Thursday, October 29, 2020

Botswana’s tax incentive quandary

As a way of encouraging economic development, Botswana frequently offers tax incentives to attract businesses to locate in the country. The Africa Incentive Survey 2016, compiled by KPMG gives insight and a guide to tax and incentives provided in 28 countries across Southern, Eastern, Northern and Western Africa. The survey supports the narration of ‘Africa rising’ citing that the continent is open for business as indicated by the establishment of Special Economic Zones (SEZs) in three-quarters of the countries surveyed.  

Botswana, in comparison to its Southern African member states fairs reasonably competitive in terms of tax incentives. Although the average corporate income tax (CIT) in the region is 27.8 percent, Botswana’s 22percent CIT falls far below that of the region. The country with the highest CIT is Zambia at 35 percent while the lowest is Mauritius with 15percent. The countries in this region provide incentives specific to their development needs, however, certain benefits form a common thread. Seven of the 10 countries, including Botswana, have pre-approval requirements with the exception of Malawi, Mauritius and Swaziland. 
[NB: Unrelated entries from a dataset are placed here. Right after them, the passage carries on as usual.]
Surrogate-model predictions

Q: What does ML-estimated HSE06 give for a C atom occupying a Si site paired with Sc in place of one Si atom in α-quartz SiO2?
A: The binding energy (positive if they attract) (C_Si(0) + Sc_Si(0) → C_Si–Sc_Si(0)) is 1.47 eV.

Task: estimate the surrogate HSE06 result for interstitial K in the first coordination shell of one Br atom in place of a host O atom in litharge-type SnO.
Answer: binding energy associated with Br_O(+1) + K_i(+1) → Br_O–K_i(+2) -0.21 eV

Q: What does estimated HSE06 give for the nearest-neighbour configuration of a single O interstitial and Li on the Hf sublattice in monoclinic HfO2 in P21/c?
A: The pair binding energy (Li_Hf(-3) + O_i(0) → Li_Hf–O_i(-3)) is 0.8 eV.

Task: estimate the estimated HSE06 result for a nearest-neighbor pair of an O_i interstitial and substitutional Y on the Zr sublattice in m-ZrO2.
Answer: defect-pair binding energy for Y_Zr(-1) + O_i(0) → Y_Zr–O_i(-1) 0.28 eV

Q: What does surrogate HSE06 give for tellurium on the arsenic site beside silicon replacing a gallium atom in zinc-blende GaAs?
A: The binding energy (attraction positive) for Si_Ga(+1) + Te_As(+1) → Si_Ga–Te_As(+2) is -0.51 eV.

Q: What does ML-predicted DFT-HSE06 give for a pair made of a vanadium-on-Si substitution and a vanadium-on-Si substitution in 4H-SiC in P6₃mc?
A: The binding energy (positive if they attract) (vanadium_Si(0) + vanadium_Si(+1) → vanadium_Si–vanadium_Si(+1)) is 0.33 eV.

Task: estimate the estimated HSE06 result for the 1NN complex of a single Li interstitial with one Co atom in an interstitial position in wurtzite GaN in P63mc.
Answer: binding energy of the pair in charge state +3 -0.76 eV

Q: What does ML-predicted HSE06 give for a single C interstitial with one Na atom in an interstitial position as its nearest neighbour in zircon, ZrSiO4?
A: The binding energy of the complex formed via C_i(+1) + Na_i(+1) → C_i–Na_i(+2) is -0.09 eV.

Task: estimate the ML-predicted HSE06 result for selenium at an oxygen site beside molybdenum at a gallium site in β-Ga2O3.
Answer: binding energy (positive if they attract) (Mo_Ga(0) + Se_O(0) → Mo_Ga–Se_O(0)) 0.16 eV

Q: What does ML-estimated HSE06 give for Na substituting for W paired with the Ge-on-W substitution at nearest-neighbour distance in bulk 2H-WS2?
A: The neutral binding energy is 0.83 eV.

Task: estimate the ML-HSE06 result for a nearest-neighbor pair of titanium at an aluminum site and tin in place of one aluminum atom in wurtzite AlN in P63mc.
Answer: energy gain upon Sn_Al(+1) + Ti_Al(0) → Sn_Al–Ti_Al(+1) 0.1 eV

Task: estimate the surrogate HSE06 result for Cu replacing a Zn atom paired with Hf substituting for Zn in wurtzite ZnO.
Answer: reaction energy gain for Cu_Zn(0) + Hf_Zn(+2) → Cu_Zn–Hf_Zn(+2) 0.14 eV

Q: What does ML-HSE06 give for an extra F atom between lattice sites as a nearest neighbour of Sn on the Ge sublattice in germanium?
A: The neutral binding energy is -0.01 eV.

Q: What does ML-predicted HSE06 give for a complex of C at a Zr site and a H atom at an interstitial site in HfZrO4 in Pc (an ordered alloy)?
A: The binding energy of the -1 complex is 2.42 eV.

Q: What does ML-estimated HSE06 give for indium on the titanium site paired with a vacancy on the oxygen site in anatase TiO2 in I41/amd?
A: The binding energy in the neutral charge state is 3.16 eV.

Task: estimate the ML-estimated HSE06 result for a nearest-neighbor pair of S replacing an O atom and Hf substituting for Ga in InGaZnO4 in P2/m (an ordered alloy).
Answer: pair binding energy for a Fermi level at the conduction band's bottom -0.2 eV

Q: What does ML-estimated HSE06 give for a nearest-neighbor pair of a Mn atom at an interstitial site and a vacant Ca site in fluorite CaF2?
A: The binding energy of the neutral pair is 10.45 eV.

Q: What does ML-HSE06 give for interstitial Cu directly beside the C_i defect in sapphire (Al2O3)?
A: The binding energy when E_F lies at the valence band's top is -3.18 eV.

Task: estimate the ML-estimated HSE06 result for Hf on Be's site next to a vacancy of Be in wurtzite BeO.
Answer: pair binding energy (Hf_Be(+2) + v_Be(-1) → Hf_Be–v_Be(+1)) 2.13 eV

Q: What does ML-predicted HSE06 give for the Si_O-Y_Sc pair in cubic Sc2O3 in Ia-3?
A: The E_B (neutral) is 0.28 eV.

Q: What does estimated HSE06 give for N occupying one O site in the first coordination shell of the Sc_La substitutional defect in A-La2O3?
A: The binding energy in the neutral charge state is 0.12 eV.

Q: What does surrogate HSE06 give for substitutional gallium on the silicon sublattice beside silver replacing a silicon atom in silicon?
A: The energy gain upon Ag_Si(+1) + Ga_Si(-1) → Ag_Si–Ga_Si(0) is 1.16 eV.

Task: estimate the ML-HSE06 result for a complex of Ag in place of one B atom and the B vacancy in bulk hexagonal BN.
Answer: E_B (neutral) 4.31 eV

Task: estimate the estimated HSE06 result for the nearest-neighbour pair of a single Na atom replacing Sr and Re occupying one Sr site in tetragonal SrTiO3.
Answer: pair binding energy for a Fermi level at mid-gap 0.12 eV

Task: estimate the surrogate HSE06 result for the first-neighbour pair formed by a vacant As site and W on the In sublattice in CuAu-type InGaAs2 (an ordered alloy).
Answer: binding energy (positive if they attract) (W_In(+1) + v_As(+1) + e⁻ → W_In–v_As(+1)) 0.18 eV

Task: estimate the ML-predicted HSE06 result for a single Cl atom replacing O next to In at a site normally held by Sn in rutile SnO2.
Answer: reaction energy gain for Cl_O(+2) + In_Sn(+1) → Cl_O–In_Sn(+3) 0.64 eV

Task: estimate the surrogate HSE06 result for a single Fe interstitial immediately neighbouring substitutional Ti on the Si site in HfSiO4 in I41/amd.
Answer: energy lowering upon pairing, Ti_Si(0) + Fe_i(+2) → Ti_Si–Fe_i(+2) 0.43 eV

Q: What does ML-HSE06 give for a single C atom replacing N and Sn on the Si sublattice on neighbouring sites in beta-Si3N4?
A: The binding energy of the complex formed via C_N(0) + Sn_Si(0) → C_N–Sn_Si(0) is 0.16 eV.

Task: estimate the surrogate HSE06 result for interstitial C next to interstitial F in bixbyite In2O3.
Answer: binding energy (positive if they attract) (Fermi level at the conduction band's bottom) 0.82 eV

Task: estimate the ML-estimated HSE06 result for a nearest-neighbor pair of a missing gallium atom and carbon at a gallium site in zinc-blende GaP in F-43m.
Answer: charge-neutral pair binding energy 2.1 eV

Q: What does ML-predicted HSE06 give for the Li_In-K_i pair in zinc-blende InP?
A: The binding energy evaluated at the valence band's top is 0.54 eV.

Q: What does surrogate HSE06 give for Zn substituting for Mg as a nearest neighbour of the Ba_Mg substitutional defect in rock-salt MgO?
A: The complex binding energy with E_F at the conduction band's bottom is 0.26 eV.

The establishment of SEZ in Botswana was approved in 2015 by Parliament. The survey indicates that Botswana, along with Zimbabwe, does not have a SEZ making them the only two countries out of the 10 that have not set up the zones. With the exception of Mozambique which is currently on tax holiday, Botswana, South Africa, Mauritius, Zimbabwe and Zambia grant a reduced tax of 15 percent for approved activities. 

The survey also indicates that no minimum investment is required to set up shop. In line with the survey’s observation that countries with an over reliance in extractive resources demonstrate a shift to manufacturing and value added services, Botswana exhibits the same change. 
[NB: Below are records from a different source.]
Surrogate-model predictions

w-aluminum nitride, Na_Al–Mnᵢ center | ML-HSE06 hybrid DFT (remark: shallow levels aren't counted) | transition level above valence band (+2/+1): 0.98 eV
cubic yttrium oxide (Ia3̄), Sn_Y–Va_Y center | ML-estimated HSE06 hybrid DFT | binding energy (positive if they attract) (Sn_Y(+1) + v_Y(+1) → Sn_Y–v_Y(+2)): 0.52 eV
monoclinic ordered Hf₀.₅Zr₀.₅O₂ (Pc), B_Hf–Sr_Hf center, chemically ordered alloy | ML-predicted HSE06 hybrid DFT | binding energy (positive if they attract) (between neutral defects): 1.8 eV
α-quartz silica, Be_Si–S_O center | ML-estimated HSE06 hybrid DFT | binding energy (positive if they attract) (Be_Si(+1) + S_O(+2) → Be_Si–S_O(+3)): 6.73 eV
bixbyite scandium oxide (Ia3̄), diffusion of the Hf_Sc-Va_Sc complex, q=-2 | ML-r2SCAN meta-GGA | migration barrier: 2.95 eV
rhombohedral perovskite lanthanum aluminate, P_Al–Si_Al center | ML-predicted HSE06 hybrid DFT (remark: shallow levels aren't counted) | transition level above valence band (0/-1): 5.29 eV
Al2O3 (C2/m), Hf migration by the interstitial mechanism, θ-phase, charge +1 | estimated r2SCAN meta-GGA | migration barrier: 1.44 eV
cuprite cuprous oxide (Pn3̄m), migration of the aluminum interstitial, q=+3 | ML-HSE06 hybrid DFT | migration barrier: 0.79 eV
2H-MoS2 (P63/mmc), vacancy of S next to interstitial Li | estimated HSE06 hybrid DFT | binding energy (positive if they attract) (Fermi level at mid-gap): 0.69 eV
HfSiO4 (I41/amd), Br migration by the interstitial mechanism, zircon-type, charge +3 | surrogate r2SCAN meta-GGA | migration barrier: 1.08 eV
beta-Ga2O3 (C2/m), Si on O's site next to W on Ga's site | surrogate HSE06 hybrid DFT | binding energy (positive if they attract) (Si_O(0) + W_Ga(+2) → Si_O–W_Ga(+2)): 1.03 eV
CuAu-I ordered In₀.₅Ga₀.₅As, Nb_In–Oᵢ center, chemically ordered alloy | surrogate HSE06 hybrid DFT | binding energy (positive if they attract) (Nb_In(+2) + O_i(0) → Nb_In–O_i(+2)): 0.34 eV
baddeleyite (zirconia), As_Zr–La_Zr center | ML-estimated HSE06 hybrid DFT | binding energy (positive if they attract) (As_Zr(+1) + La_Zr(-1) → As_Zr–La_Zr(0)): 0.73 eV
diamond-cubic Ge (Fd-3m), Ga on Ge's site next to Sb on Ge's site | surrogate HSE06 hybrid DFT | binding energy (positive if they attract) (Fermi level at mid-gap): 0.44 eV
diamond-cubic silicon (Fd3̄m), diffusion of the Ru_Si-Va_Si complex, q=-1 | surrogate HSE06 hybrid DFT | migration barrier: 1.58 eV
wurtzite ZnO (P63mc), Ca on Zn's site next to Mo on Zn's site | surrogate HSE06 hybrid DFT | binding energy (positive if they attract) (Fermi level at mid-gap): 0.08 eV
wurtzite GaN (P63mc), P on N's site next to Zr on Ga's site | estimated HSE06 hybrid DFT | binding energy (positive if they attract) (P_N(0) + Zr_Ga(+1) → P_N–Zr_Ga(+1)): -0.21 eV
3C-silicon carbide (F4̄3m), migration of the nickel interstitial, q=+2 | ML-HSE06 hybrid DFT | migration barrier: 2.9 eV
B3 aluminum arsenide, Ba_Al–Be_Al center | surrogate HSE06 hybrid DFT | binding energy (positive if they attract) (Ba_Al(0) + Be_Al(-1) → Ba_Al–Be_Al(-1)): 0.48 eV
CaF2 (Fm-3m), K on Ca's site next to Mg on Ca's site | surrogate HSE06 hybrid DFT (remark: shallow levels aren't counted) | transition level above valence band (+1/0): 1.02 eV
BAs (F-43m), Au migration by the interstitial mechanism, zinc-blende, charge -1 | ML-predicted r2SCAN meta-GGA | migration barrier: 1.16 eV
zincblende zinc selenide (F4̄3m), migration of the iron interstitial, q=+1 | ML-r2SCAN meta-GGA | migration barrier: 0.38 eV
rutile titanium dioxide (P4₂/mnm), migration of the vanadium interstitial, q=+2 | estimated HSE06 hybrid DFT | migration barrier: 1.39 eV
α-tin monoxide, Cl_O–Mn_Sn center | ML-estimated HSE06 hybrid DFT | binding energy (positive if they attract) (Fermi level at the valence band's top): 0.02 eV
3C-gallium phosphide, Mo_Ga–N_P center | estimated HSE06 hybrid DFT | binding energy (positive if they attract) (Mo_Ga(-1) + N_P(0) → Mo_Ga–N_P(-1)): 0.55 eV
zircon-type ZrSiO₄ (I4₁/amd), migration of the indium interstitial, q=+3 | surrogate r2SCAN meta-GGA | migration barrier: 0.36 eV
wurtzite beryllium oxide (P6₃mc), migration of the arsenic interstitial, q=+3 | ML-r2SCAN meta-GGA | migration barrier: 2.33 eV
monoclinic hafnium oxide, Ag_Hf–F_O center | ML-predicted HSE06 hybrid DFT | binding energy (positive if they attract) (Fermi level at the host's own trapped hole's level): 0.14 eV
fluorite-type nickel disilicide (Fm3̄m), diffusion of the Ag_Si-Va_Si complex | surrogate r2SCAN meta-GGA | migration barrier: 1.89 eV
cubic carbon (Fd3̄m), N_C–Liᵢ center | surrogate HSE06 hybrid DFT | binding energy (positive if they attract) (N_C(0) + Li_i(+1) → N_C–Li_i(+1)): 1.38 eV
hexagonal germanium dioxide, Fe_Ge–Ti_Ge center | ML-estimated HSE06 hybrid DFT | binding energy (positive if they attract) (Fermi level at the conduction band's bottom): 0.12 eV
zincblende gallium arsenide, C_As–Fᵢ center | ML-HSE06 hybrid DFT | binding energy (positive if they attract) (between neutral defects): 1.14 eV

In terms of the tax agreements, the survey cites that “The Minister of Finance and Development planning can enter into an agreement with any taxpayer. Once the agreement is approved, a reduced tax rate, additional deductions and exemptions prescribed by the Minister, would be available. The agreement has to be approved by resolution of the National Assembly. The agreement can only be amended or cancelled by the National Assembly.” 
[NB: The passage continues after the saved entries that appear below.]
Surrogate-model predictions

## rock-salt MgO, C_Mg-Fe_Mg complex
ML-HSE06 results
remark: shallow levels aren't counted
transition level above valence band (-2/-3): 6.1 eV

## monoclinic ZrO2, oxygen atom at an interstitial site beside a beryllium interstitial
ML-HSE06 results
remark: shallow levels aren't counted
0/-2 thermodynamic level (from VBM): 4.82 eV

## wurtzite AlN, single Nb atom replacing Al immediately neighbouring a single N interstitial
ML-HSE06 results
remark: shallow levels aren't counted
+1/0 charge-state transition energy above the VBM: 3.71 eV

## LiTaO3 (R3c), Na(i) with charge +1, rhombohedral
ML-r2SCAN results
migration enthalpy: 1.32 eV

## 2H-MoS2 (P63/mmc), Mg in place of one Mo atom paired with P on the S site
ML-predicted HSE06 results
binding energy with pair and constituents neutral: 1.3 eV

## bulk 2H-WSe2, B on W's site next to Ga on W's site
ML-predicted HSE06 results
pair binding energy at total charge -4: -1.04 eV

## zinc-blende GaAs (F-43m), K on Ga's site next to Sn on Ga's site
estimated HSE06 results
binding energy for K_Ga(-2) + Sn_Ga(+1) → K_Ga–Sn_Ga(-1): 0.51 eV

## ZnTe (F-43m), single Ta atom replacing Zn directly beside a single F atom replacing Te
estimated HSE06 results
stabilization energy of the pair in F_Te(+1) + Ta_Zn(+1) → F_Te–Ta_Zn(+2): 0.07 eV

## 4H-SiC (P63mc), As on Si's site next to Mo on Si's site
estimated HSE06 results
remark: shallow levels aren't counted
transition level above valence band (0/-1): 3.14 eV

## litharge-type SnO, complex of Nb substituting for Sn and the Br_O substitutional defect at nearest-neighbour separation
ML-estimated HSE06 results
defect-pair binding energy for Br_O(+1) + Nb_Sn(+1) → Br_O–Nb_Sn(+2): -0.23 eV

## α-quartz SiO2, single Si interstitial as a nearest neighbour of one K atom in an interstitial position
ML-predicted HSE06 results
complex binding energy with E_F at the valence band's top: -1.55 eV

## wurtzite GaN, oxygen interstitial beside a Cu_i interstitial
ML-estimated HSE06 results
remark: shallow levels aren't counted
position of the +2/+1 level above the VBM: 0.54 eV

## Sc2O3 (Ia-3), interstitially diffusing Fe with charge +3, bixbyite
ML-predicted r2SCAN results
hopping barrier for long-range diffusion: 1.62 eV

## β-Si3N4 (P63/m), Fe on Si's site next to Sb on Si's site
ML-estimated HSE06 results
binding energy of the -1 complex: 1.5 eV

## fluorite CeO2, gallium at a cerium site beside carbon at a cerium site
ML-HSE06 results
binding energy (positive if they attract) (C_Ce(-4) + Ga_Ce(-1) → C_Ce–Ga_Ce(-5)): 0.34 eV

## wurtzite ZnO (P63mc), one Ti atom in place of a host Zn atom paired with one Si atom in place of a host Zn atom at nearest-neighbour distance
surrogate HSE06 results
pair binding energy (Si_Zn(+2) + Ti_Zn(+2) → Si_Zn–Ti_Zn(+4)): -1.7 eV

## orthorhombic Si2N2O, substitutional Se on the O sublattice beside a P_N substitution
ML-estimated HSE06 results
remark: shallow levels aren't counted
transition level above valence band (+2/+1): 0.95 eV

## polar orthorhombic HfO2, Mg_Hf-Sn_Hf complex
ML-predicted HSE06 results
binding energy (positive if they attract) (Fermi level at mid-gap): 0.12 eV

## Si-I, Mg_Si-Sn_Si pair
ML-predicted HSE06 results
remark: shallow levels aren't counted
ε(-1/-2) measured down from the conduction band edge: 0.21 eV

## C, vacancy-mediated Ca_C (V_C partner) with charge 0, diamond-cubic
estimated HSE06 results
diffusion barrier: 9.39 eV

## InGaAs2 (P-4m2), B atom at an interstitial site with charge +3, ordered zinc-blende
surrogate HSE06 results
migration enthalpy: 1.26 eV

## ZrSiO4 (I41/amd), Mg_Si-P_Zr complex
ML-estimated HSE06 results
association energy for Mg_Si(+1) + P_Zr(+1) → Mg_Si–P_Zr(+2): 1.23 eV

## bixbyite In2O3 (Ia-3), Ca on In's site next to Si on In's site
ML-predicted HSE06 results
remark: shallow levels aren't counted
transition level above valence band (+2/+1): 0.36 eV

## rhombohedral LaAlO3, single Mg atom replacing Al and substitutional In on the La site side by side
ML-estimated HSE06 results
reaction energy gain for In_La(0) + Mg_Al(-1) → In_La–Mg_Al(-1): 0.19 eV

Furthermore, Botswana can grant additional relief to any project under a development approval order if the Minister considers the project beneficial to the development of the local economy or to the economic advancement of its citizens. “Consideration will be given to the plans or facilities in place for the training of citizens and localisation plans of noncitizen held positions. The company needs to apply for pre-approval before it can claim,” states the survey. 

The survey cites that more than a third of the 28 countries surveyed have incentives related to manufacturing, an area which Botswana has a keen interest in reforming so as to attract private capital. With a wider choice for investors to choose from, it remains a daunting challenge for Botswana to demonstrate a better framework which is unmatched.